Debts that weren’t reported earlier by the island region of Madeira will have an impact on Portugal’s public debt of 0.3 percent of gross domestic product, the central bank and the statistics institute said.

The new information will be taken into account in the excessive-deficit procedure notification that will be sent to the European Commission at the end of the month, the Bank of Portugal and the National Statistics Institute said today in a joint statement. Madeira didn’t report debts or expenses since 2003 that would have had a combined impact of 1.1 billion euros ($1.5 billion) in the 2008, 2009 and 2010 deficits.

Portugal’s Finance Ministry said it has no knowledge of other unreported debt or spending and considers Madeira an “isolated case.” Madeira’s regional government will adopt a “structural adjustment program,” the Finance Ministry said in an e-mailed statement.

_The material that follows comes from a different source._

{"formula": "AgSbSe2S", "sg": "Cmc2_1, No. 36", "xc": "r2SCAN", "remark": "doubtful: the cell and its end members may not have kept one structure", "energy of mixing from AgSbSe3 and AgSbS3 in the Cmcm structure [meV/atom]": 10.90}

“This is a less-than-welcome surprise,” European Union Economic and Monetary Commissioner Olli Rehn said today at a press conference after a meeting of EU finance ministers in Wroclaw, Poland. “Eurostat will closely monitor the situation in cooperation with the Portuguese authorities.”

The Portuguese government needs to improve control over expenditure and cut spending to meet its budget-deficit targets as it seeks to regain access to bond markets in 2013, the International Monetary Fund said earlier this week.

Portugal is implementing austerity measures to meet the terms of a 78 billion-euro aid plan from the European Union and the IMF and the government has already announced a one-time income-tax surcharge to help cover a budget shortfall this year.

The government aims to trim the deficit from 9.1 percent of GDP in 2010 to 5.9 percent this year and to the EU ceiling of 3 percent in 2013. The government said on Aug. 31 it predicts public debt of 100.8 percent of GDP this year, rising to a peak of 106.8 percent in 2013, before it starts to decline.

Portugal’s economy will contract 2.2 percent this year and 1.8 percent next year, before expanding 1.2 percent in 2013, according to government forecasts.